Everyone I've come out to as a gender fluid lesbian has basically just been like "oh, you're just figuring this out?" about the sexuality, and completely glossing over the gender fluidity.

My own mother is so hung up on the idea of the physical aspects of lesbian relationships that there are times that I just have to walk away. I’ve tried to explain that intimacy looks different for a lot of people. For me it looks different depending on the person, because MOST of the intimacy that I experience isn’t sexual or even romantic. Its about being able to be vulnerable without fear, which manifests itself in SO MANY different ways.

She’s so hung up on it that I don’t think she even remembers that I told her I was gender fluid. In fact there are only 3 people who have asked me about my pronouns, even since coming out. Especially since coming out.
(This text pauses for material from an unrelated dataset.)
Values estimated by a neural network for possibly hypothetical materials

ML-r²SCAN run on crystalline TaWC2 in contact with amorphous HfO2, with 4.5 interfacial O atoms per nm² (remark: a learned potential made the glass; this method failed a lab check) finished: WF_eff = 4.13 eV
ML-r²SCAN run on crystalline Ta3ScC4 in contact with amorphous ZrO2 (remark: a learned potential made the glass; this method failed a lab check) finished: WF_eff = 3.92 eV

Up until recently I hadn’t considered altering my pronouns. Not because I particularly identify with my femininity, but because it’s familiar and comfortable, like an old hoodie that in spite of being frayed and threadbare, you just can’t part with it for reasons sentimental or otherwise unexplainable.

In the last month I've realized that my femininity seems to have only ever been active as a performance for my ex, and now that I'm actively avoiding emotional interaction with him, it feels like my femininity has completely shut down. Used to, it was situational, there was an ebb and flow, a duality to it. But now… my voice doesn’t soften when I talk to him, I’m not making myself smaller or quieter at work, all things that I started to become hyper aware of as I was realizing I was no longer attracted to him, have ceased.

I know that if feels like I’ve completely lost touch with my femininity, but I don’t know what that really means. And I don’t know that I miss it.

Letting go

I’ve heard that expectations are the leading cause of disappointment, and that assumptions lead to resentment.

But how does one clear up assumptions if communication doesn’t occur? Really… there is no clearing that up. And it’s hard to avoid making assumptions when all you are left with is your own interpretations and imagination. Its not a good combination.

Self doubt, regret, anger, etc. All things that spring forth from soil nourished with assumptions.